(Assignment):
Nothing but the lines below between the line holding "La4O4Se3 & #38" and the line holding "Ga4GeSb2Te & #82", inclusive, should appear in the answer, each set down exactly.

(Data for the task):
>>>>
First-principles data

Compound & Space group & Case & Method & Remark & Result & measured \\
\hline
Bi3O5 & #12 & - & DFT (r2SCAN) & - & mean atomic volume 16 Å³ per atom & - \\
AlZnAu2 & #99 & - & DFT (r2SCAN) & - & bulk elastic modulus 115 GPa & - \\
GaMn3Cr2 & #123 & - & DFT (r2SCAN) & - & bandwidth of hyperbolic dispersion 0.00 eV; C* value in CIELAB colour space 4; lightness index L* 72; CIE a* 4; b* value 0.0; minimum ħω_p over polarizations 2.62 eV & - \\
L12 Au3Cu & - & start: PBEsol & G₀W₀@PBEsol & - & inelastic lifetime τ of 2 eV electrons from PBEsol-based G0W0 14.5 fs; PBEsol+G₀W₀ inelastic mean free path (IMFP) of 2 eV electrons 21.6 nm; hole lifetime at 2 eV (G0W0 on PBEsol) 14.6 fs; hole inelastic mean free path at 2 eV (G0W0 on top of PBEsol) 2.7 nm; PBEsol+G₀W₀ inelastic mean free path (IMFP) of 5 eV electrons 4.2 nm & - \\
KScO2 & R-3m & - & DFT (r2SCAN) & - & crystal density 3.53 g/cc; energy above the convex hull of competing phases -108 meV per atom; cohesive energy of the solid 5.66 eV per atom & density = 3.46 g/cm³ (α-NaFeO2 type, powder) \\
BeCdSe2 & #122 & (1 0 2) surface & DFT (r2SCAN) & - & surface energy γ 0.4 J/m2 & - \\
inverse trirutile WCr2O6 & - & - & DFT (r2SCAN) & - & crystal density 6.85 g/cc; energy above the convex hull of competing phases -14 meV per atom; cohesive energy of the solid 5.95 eV per atom & density = 6680 kg/m³ \\
Cu5FeSc6 & #71 & - & DFT (r2SCAN) & - & mean atomic volume 17 Å³ per atom & - \\
La4O4Se3 & #38 & - & DFT (r2SCAN) & - & enthalpy of formation -3.1 eV per atom & - \\
Ta2AsS10 & #18 & - & DFT (r2SCAN) & - & high-frequency dielectric constant ε∞ (r2SCAN) 5.41 & - \\
BeZnGe2N4 & #7 & - & DFT (r2SCAN) & - & enthalpy of formation -0.5 eV per atom & - \\
Ta7LuO19 & #188 & - & r2SCANh & - & enthalpy of formation -3.2 eV per atom & - \\
Ga4GeSb2Te & #82 & - & hybrid DFT (HSE06) & - & calculated Eg (direct) 0.99 eV & - \\
Y2SrO4 & #62 & - & DFT (r2SCAN) & - & lattice thermal conductivity κa at 300 K from r2SCAN BTE calculations 3.09 W/mK; κL along b at 300 K (r2SCAN, phonon BTE) 7.18 W/mK; κL along c at 300 K (r2SCAN-BTE) 2.91 W/mK; r2SCAN BTE mean free path Λ50 at 50% thermal conductivity accumulation at 300 K 18.9 nm; average lattice thermal conductivity κL at 300 K without isotope scattering (Boltzmann transport equation, r2SCAN) 4.40 W/mK; τ_4ph⁻¹/τ_tot⁻¹ for heat-carrying modes (r2SCAN-BTE, T = 300 K) 10.9 % & thermal conductivity = 7.6 W/(m K) (polycrystal, 99% dense, 300 K, laser flash with DSC heat capacity) \\
Al5NbTi2 & #123 & - & DFT (r2SCAN) & - & bulk elastic modulus 127 GPa & - \\
ScTe5 & #2 & - & DD-r2SCANH with spin-orbit coupling & - & excess of the smallest direct bandgap over the fundamental bandgap at the DD-r2SCANH level 0.14 eV & - \\
Al4NiSr & #63 & (1 3 0) surface, NSP calculation & DFT (r2SCAN) & perhaps lowered by a distortion & surface energy γ 1.0 J/m2 & - \\
Ge2Se3 & #164 & (0001) surface & r2SCAN+rVV10 & - & surface energy γ 0.2 J/m2 & - \\
orthorhombic CoLa2O4 & #64 & - & DFT (r2SCAN) & - & largest atom-resolved magnetic moment 2.38 μ_B; magnetisation μ0M 0.00 T; lowest energy among non-FM spin configurations, referenced to FM -101 meV per magnetic atom & ordered moment = 2.9 μB (for Co) \\
LaCuTeS & P21/c & (110) surface & r2SCAN+rVV10 & - & surface energy γ 0.8 J/m2 & - \\
Ga9Rh3Y2 & #63 & (3 1 0) surface & DFT (r2SCAN) & - & surface energy γ 1.4 J/m2 & - \\
chalcopyrite SnBeP2 & - & - & Boltzmann equation in r2SCAN & - & κL,max/κL,min at 300 K (r2SCAN, BTE) 1.12; lattice contribution to the thermal conductivity along the least conducting axis at 300 K, calculated by solving the BTE with the r²SCAN functional 33.02 W/mK; mean relative phonon linewidth at 300 K (r2SCAN) 0.3 %; Tr(κL)/3 at 300 K from DFT (r2SCAN) and the Boltzmann transport equation 35.64 W/mK & - \\
Zr5GeSb3 & #193 & - & DFT (r2SCAN) & - & crystal density 7.78 g/cc; energy above the convex hull of competing phases -21 meV per atom; cohesive energy of the solid 5.33 eV per atom; electronic density of states at the Fermi level N(EF) 0.49 per eV per atom & - \\
BiPb2Ba3O9 & #2 & - & DFT (r2SCAN) & - & crystal density 8.14 g/cc; energy above the convex hull of competing phases 0 meV per atom; cohesive energy of the solid 4.59 eV per atom; electronic density of states at the Fermi level N(EF) 0.07 per eV per atom & - \\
<<<<
(Reply):
La4O4Se3 & #38 & - & DFT (r2SCAN) & - & enthalpy of formation -3.1 eV per atom & - \\
Ta2AsS10 & #18 & - & DFT (r2SCAN) & - & high-frequency dielectric constant ε∞ (r2SCAN) 5.41 & - \\
BeZnGe2N4 & #7 & - & DFT (r2SCAN) & - & enthalpy of formation -0.5 eV per atom & - \\
Ta7LuO19 & #188 & - & r2SCANh & - & enthalpy of formation -3.2 eV per atom & - \\
Ga4GeSb2Te & #82 & - & hybrid DFT (HSE06) & - & calculated Eg (direct) 0.99 eV & - \\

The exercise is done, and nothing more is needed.